That caught my imagination too. The way I went about it was to look at the
paintings, or the reproductions of the paintings I had, and live with them for a while. Gradually,
gradually I became drawn to Diana and Callisto and then a series of problems presented themselves
to me. Who should speak for starters? Who should speak? I could choose any voice in
that painting. I could be another nymph. I could be the dog – actually I was quite
temped by the dog that’s looking at the audience. But I felt I wanted to speak as
her, so then the second problem presented itself: when in her history to choose?
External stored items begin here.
formula, space group, case, observed, theory, remark, result
Bi1 Ca1 Fe2 O6, R3, "Ru_Fe (site 2 of 2), 1 in 8", -, PBEsol, -, electronic DOS in a window of about ±0.4 eV centered on the Fermi energy 0.465 states/eV per atom; DOS spin polarization near E_F -56.02 %; net spin magnetization integrated over the cell 23.58 μ_B; maximum atom-resolved spin moment 3.202 μ_B
Co1 Mg2 Ni1 Sb2, Ibam, -, -, MACE-MPA-0 (machine-learned potential), -, average volume per atom 18.6 Å³ per atom
Au1 Pd1 Sb1 Sn1 (11-20) surface, P3m1, 4.2 Å film, -, r2SCAN+SOC, doubtful: it includes the strain energy of another functional's geometry, surface energy 0.62 J m-2
Au2 Ca1 Zn5 (1 0 0) surface, Immm, 9.5 Å film, -, HISS, -, calculated band gap 0.00 eV
Ge6 Mg1 Ni6 (10-11) surface, P6/mmm, 3.8 Å film, -, HSE06, doubtful: it includes the strain energy of another functional's geometry, surface energy 1.26 J m-2
scheelite-type SrMoO4, I41/a, -, volume 14.59 Å³/atom (diffraction), PBEsol, -, average volume per atom 14.4 Å³ per atom
Rb2FeI4, P21, "neutral I vacancy (site 3 of 4), 28-atom cell", -, r2SCAN, -, mean outward NN displacement Δr around the defect 0.651 angstrom; maximum atomic displacement in the host lattice 0.654 angstrom
Co8 Rh1, I4/mmm, -, -, PBEsol, -, total magnetic moment per atom 1.53 μ_B/atom
L12 titanium trialuminide (1 1 1) surface, Pm-3m, 11.4 Å film, -, r2SCAN, -, mean nearest-neighbor separation 2.731 angstrom; slab thickness between the outermost nuclei 9.495 angstrom; closest atom–atom distance 2.669 angstrom
Sc6Ru3Ir2, Immm, -, -, HSE06, -, E_form -0.83 eV/atom
Al2 Au2 Y1 (1 0 0) surface, I4/mmm, 4.1 Å film, -, r2SCAN+D3(BJ), -, surface energy 1.64 J m-2
L12 PdCu3, Pm-3m, "Hf substituting for Pd, 1 in 8", -, PBEsol, -, substitution energy E_sub 0.32 eV
indium vanadate-I, -, -, -, r2SCAN+D3(BJ), -, E_form -2.26 eV/atom
Ge2 Ir1, Fm-3m, "neutral Vac_Ir, 24-atom cell", -, PBEsol, -, electronic DOS in a window of about ±0.4 eV centered on the Fermi energy 0.457 states/eV per atom
Ti3Pt2NiGe3, Imm2, "(010) surface, 12.3 Å film", -, r2SCAN, -, mean nearest-neighbor separation 2.449 angstrom; slab thickness between the outermost nuclei 10.29 angstrom; closest atom–atom distance 2.346 angstrom
B2 cesium hydride (1 1 0) surface, -, 10.5 Å film, -, r2SCAN, -, slab thickness between the outermost nuclei 8.076 angstrom; closest atom–atom distance 3.184 angstrom
Cd2 S7 Zn5, R3m, "neutral Vac_Cd (site 1 of 2), 42-atom cell, from the pure elements", -, LDA, doubtful: it includes the strain energy of another functional's geometry, ΔE_f 3.91 eV
Pt1 Rh1 W1 (1 1 0) surface, Imm2, 8.9 Å film, -, TM, doubtful: it includes the strain energy of another functional's geometry, surface energy 2.87 J m-2
ordered Ta0.5Nb0.5C (1 0 0) surface, P4/nmm, 4.7 Å film, -, r2SCAN+SOC, -, workfunction 4.06 eV
Ru2CoAl3, P-3m1, -, -, vdW-DF2, -, electronic DOS in a window of about ±0.4 eV centered on the Fermi energy 0.715 states/eV per atom
InGa5P6, Pmm2, "neutral P-on-Ga antisite (site 3 of 3), 24-atom cell", -, r2SCAN0, doubtful, calculated largest energy gap near the Fermi level 0.729 eV
Au2 Ga1 Pd1 Sc4, R-3m, -, -, PBEsol, -, electronic DOS in a window of about ±0.4 eV centered on the Fermi energy 0.745 states/eV per atom
ordered HfS0.2Se1.8, P3m1, "neutral Cu_i, 60-atom cell", -, TM, doubtful, net spin magnetization integrated over the cell 0.068 μ_B; maximum atom-resolved spin moment 0.009 μ_B
Al7 Cu2 Sc3, C2/m, "Sn_Al (6-fold site), 1 in 21", -, optB86b-vdW, doubtful: it includes the strain energy of another functional's geometry, substitution energy E_sub 0.67 eV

I didn’t choose to make her speak at the moment of the painting. It’s almost as if
that’s too powerful or that Titian has done that work already. Perhaps there’s nothing
left in that moment to say. So, I became intrigued by the idea that she is a constellation and
that’s how she’s saved. * stars * stars * stars * stars * and * I
* * am * made * of * them * now * looking *
* down * on * myself * then * a * colorito * woman * yes *
I wrote out what I thought she might say in lots of different ways, little fragments,
and then gradually I began to hear in my head the kind of noise that I thought a star might
make. It was a crunchy, white-noisy, almost elements of radio in there, kind of noise.
I imagined her words coming out like that and punctuated like that and it’s represented
in the poem by every word being divided by an asterisk, which is, I guess, my way of
translating what I heard in my head.